Yeah, religion is old hat, and irrelevant to lifestyle choices - but hey, this Papal gig has amazing pulling power! Global television coverage, splash headlines around the world, heated debate over a million media discourses - Christ Almighty, you couldn't buy that kind of publicity! Not to mention the choreography of the whole show: the Cardinals in scarlet, the Sistine Chapel painted by Michaelangelo, the huge crowds in a state of excitation in St Peter's Square waiting for white smoke - and what a smart marketing move it was not to change to electronic voting, or to decide to break the news by TV or e-mail. White smoke - what a stunt! Visual, yeah? We must, think the secularists in suits, get our marketing boys onto something like this. Then - get this! The bells! Great musical resonance echoing the image!

Serious-minded, and indeed fair-minded, Catholics are concerned that the new Pope, Benedict XVI, might be just a shade too conservative: he might fail to embrace the "big tent" of Christianity and Catholicism, which, after all, include gays, divorced people, people who use contraception and see nothing wrong with it - oh dear, maybe he might alienate many good folk who are doing their best according to their consciences…

But our irreligious generation of neo-capitalists don't look on the event like that at all. They're thinking - hey, this is a CEO with a really, really strong brand image! He's not interested in a "big tent" - he's interested in branding his stamp of leadership on the market and letting the market follow him. Consumers know instantly what he represents - he's got a big publicity profile. After all, head of the Catholic Inquisition (as the Holy Office used to be known) - there's plenty of punch in that package! (Could we do a design logo with guys in cowls, maybe?)

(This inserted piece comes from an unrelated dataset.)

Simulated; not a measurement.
{"formula": "BiN2F3", "space_group": "P2_1/m", "property": "point defect", "of": {"defect": "N vacancy", "site_is_one_of": [["N", "2e", 0.257, 0.25, 0.4631], ["N", "2e", 0.4801, 0.25, 0.5246]]}, "method": {"name": "r²SCAN+rVV10 supercell at one k-point, searched from several starting structures in PBEsol, corrected for its size, and set against HSE06's band edges", "program": "VASP 6.6.1, with our DFT code for the band edges and the permittivity, and pydefect 0.10.1 for the correction", "known_error": "Seven anion vacancies' levels were 0.6 eV from measured ones on average; formation energies were 0.5 eV off for Schottky and Frenkel pairs, nearly all in halides, and a like calculation of neutral oxygen vacancies was 0.8 eV off."}, "notes": ["Charges from +3 to −1 were calculated, in a supercell of 48 atoms whose images lie 9.8 Å apart. There, at one mean-value k-point, away from Γ, VASP relaxed twelve defect structures with PBEsol, and then, with r²SCAN+rVV10, the best at each charge that the defect held. A relaxation stops, often at its first step in the second functional, once it is predicted to gain under 4 meV more in the first or 8 meV in the second, and that gain is counted. One that runs out of steps may have up to 50 meV left. The size correction (after Kumagai and Oba) uses a static permittivity of 2.7 to 15.5 by axis.", "Only the nearest neighbours are listed, so longer bonds may be left out.", "The remaining notes are on the crystal's structure and ground state.", "Without spin–orbit coupling, the gap in r²SCAN+rVV10 of a compound of Pb, Bi or Po can be far wider than the real one, as it is in PbTe and Bi₂Te₃.", "With spin–orbit coupling a gap in r²SCAN+rVV10 is usually too narrow, so it needn't be nearer the real one than the gap without."], "caution": "Some of these results are doubtful; see the notes after them.", "values": {"stable_charges": null, "transition_levels": null, "formation_energy_with_fermi_level_at_valence_band_top_eV": null, "formation_energy_with_fermi_level_in_mid_gap_eV": null}, "structure": {"cell": {"a": 4.421, "b": 7.145, "c": 6.659, "beta": 86.03}, "sites": [["Bi", "2e", -0.0869, 0.25, 0.0629], ["N", "2e", 0.257, 0.25, 0.4631], ["N", "2e", 0.4801, 0.25, 0.5246], ["F", "2e", 0.399, 0.25, -0.0042], ["F", "4f", -0.0654, 0.0556, 0.8206]], "relaxed_in": "r²SCAN+rVV10", "starting_structure": "a calculated one from the Alexandria database"}, "ground_state": {"method": "r²SCAN+rVV10", "program": "our DFT code", "energy_above_hull_meV_per_atom": 102, "magnetic_order": "none"}, "notes_on_the_results": {"notes": ["The band edges are HSE06's, by our DFT code, 6.3 eV apart. Aligned by the mean electrostatic potential, HSE06's valence-band top lies 0.57 eV below r²SCAN+rVV10's, and its conduction-band bottom 0.40 eV above r²SCAN+rVV10's, whose gap is 5.33 eV with the supercell's settings. These values leave out spin–orbit coupling, which narrows the ground state's gap by 0.61 eV. Unless it is said below, a deep level stays put while those edges move, so its depth changes by that edge's shift.", "The defect's levels aren't settled, since at a charge of +3 and +2 the whole cell rearranged. Started from the same rearrangement, the perfect supercell gains nothing that matters in PBEsol, so the rearrangement is the defect's own, and reaches too far for this cell.", "The study goes on without counting those runs of the defect, so none of the numbers below is settled. That leaves no calculated state at a charge of +3 and +2, though one there may be stable. It may lie far lower, so any formation energy below may be far too high, and any charge beyond those that were calculated is a guess. As the Fermi level rises through the gap, the defect's charge goes from 0 to −1. (0/−1) lies 3.72 eV above the valence-band top and 2.59 eV below the conduction-band bottom: its hole traps itself on and around one N (one with 1 Bi and 1 N neighbours). That comes from the closed shell's own orbital, counted from the band edge, which avoids the self-interaction that spreads such a carrier. This level moves with that edge, so HSE06's shift is no part of its depth.", "At a charge of −1, one N atom nearby moves 2.6 Å away from the site, and then has 1 N at 1.18 Å, and 5 atoms have between them formed 1 N–N bond of 1.18 Å and 2 Bi–N bonds of 2.45 to 2.61 Å. At a charge of 0 the defect has the trapped hole. 50% of its orbital is on one N, with 48% on another N nearby. The first N's bond to N, of 1.18 Å, hardly changes, and its bond to Bi, of 2.45 Å, lengthens by 0.35 Å.", "Formation energy, not settled: 2.62 eV with the Fermi level in mid-gap (2.62 eV at the valence-band top and 0.03 eV at the conduction-band bottom), with a chemical potential, counted from the element at 0 K, of 0.00 eV for N. By these energies the crystal can't form from F₂ and N₂ at 1000 K and 1 bar (−1.09 eV for F and −1.03 eV for N), so, of the growths that its competing phases allow, the one that needs the least of those gases is taken, whether or not it is the best. These energies put the crystal 86 meV per atom above its competing phases of other formulas, so it is taken as level with them, which narrows the chemical potentials' range or fixes them.", "At a charge of 0 the defect can capture an electron from the conduction-band bottom, which frees 2.59 eV. Its luminescence isn't settled, since its levels aren't, so these numbers are only for information. The atoms then move, by 5.9 amu^½ Å in mass-weighted distance, and give 1.37 eV to phonons, so the emission peaks at 1.22 eV. Of that relaxation, 0.71 eV is the correction for the cell's size, mostly for the ions' polarisation beyond it. The motion and its forces are only those within the cell. By the forces that set off that motion, the phonons' mean energy is 31 meV, and so the Huang–Rhys factor is 45. That makes the band 0.48 eV wide at half its height in the cold, and 0.66 eV at 300 K. The two states' parabolas cross 0.27 eV up, which is the classical barrier to capture without light. Any error in HSE06's gap passes into these energies.", "At a charge of +3, +2 and −1 at least one starting structure didn't settle, or rearranged the whole cell, and is left out. It didn't settle on every site, so a lower one may have been missed.", "These further numbers aren't settled. A state at a charge of +3 isn't counted, since the whole cell rearranged. A state at a charge of +1 isn't counted, since this method can't put a further, loosely held hole on the same footing as the trapped first one. If they are counted, then by r²SCAN+rVV10's own states, at +3, +1, 0 and −1, without the trapped one, (+3/+1) lies 0.45 eV above the valence-band top, and (+1/0) lies 1.04 eV above the valence-band top.", "The remaining notes are on the crystal's structure and ground state.", "The crystal's relaxation moved far from the starting structure."]}, "run_times": {"this_property": ["Our DFT code, r²SCAN single point, 2 runs (12 atoms): 8 s (48 k-points) and 14 s (200 k-points) on 4 vCPUs (AMD EPYC).", "Our DFT code, r²SCAN single point with band energies (12 atoms, 48 k-points, bands at 120 k-points): 10 s on 16 vCPUs (AMD EPYC).", "Our DFT code, r²SCAN single point with band energies, 2 runs (12 atoms, 48 k-points): 9 s (bands at 27 k-points) and 9 s (bands at 15 k-points) on 4 vCPUs (AMD EPYC).", "Our DFT code, HSE06 single point with band energies (12 atoms, 24 k-points, bands at 3 k-points): 52 s on 16 vCPUs (Intel Xeon).", "Our DFT code, r²SCAN single point with band energies (12 atoms, 84 k-points, bands at 4 k-points): 10 s on 4 vCPUs (Intel Xeon).", "Our DFT code, r²SCAN DFPT Γ-point phonons, permittivity and Born charges with their ground state (12 atoms, 48 k-points, further k-points of its own for the field's response): 19 s on 16 vCPUs (AMD EPYC).", "pydefect, finite-size charge corrections, 30 runs: 1 to 3 s each on 4 vCPUs (AMD EPYC), summing to 67 s.", "Its runs, timed or not, include those on the perfect crystal, and any on an element, but not those behind its hull of competing phases."]}}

Ecumenically-minded Catholic are rather dismayed that Papa Ratzi has been so dismissive of other Christian faiths - saying that the various Protestant churches are not "proper" churches at all. This is, to most Catholics, unkind and hurtful to their Protestant neighbours who they know from experience to be decent people, and quite often highly moral human beings.

But our marketing-minded secularist doesn't take that attitude. He (or she) thinks that the Pope excluding Protestants and other Christians from his "Best Quality" category is no different from anyone in business proclaiming his brand is best. You don't get the sales manager of Guinness's saying - "Okay, folks, why not try Murphy's stout next time - it's just as good as our brand?". You don't get Toyota declaring - "why not drive a Ford car for a change?" By the same token, the CEO at the Catholic Church has to believe that his brand is best, and competitors are also-rans. They're the rules of the game. Anyone, didn't the "totally irrelevant" Bible say that if the trumpet makes an uncertain sound, no one will heed it?

I have sometimes entertained the thought that if you were looking objectively at varieties of faith, the religion which emerges most admirably is Methodism. Point for point, Methodists have done a fantastic amount of good for humanity: they've campaigned against slavery, against crime, against poverty and drunkenness: they've produced heavenly hymns and inspired people to faith with energetic evangelism. But our image-conscious, brand-aware, global-minded and publicity-conscious young agnostic almost certainly thinks the Holy See gets up a better gig, and in that, paradoxically, he is on the same wavelength as Papa Benedict.

Irish Independent magazine: 30 April 2005.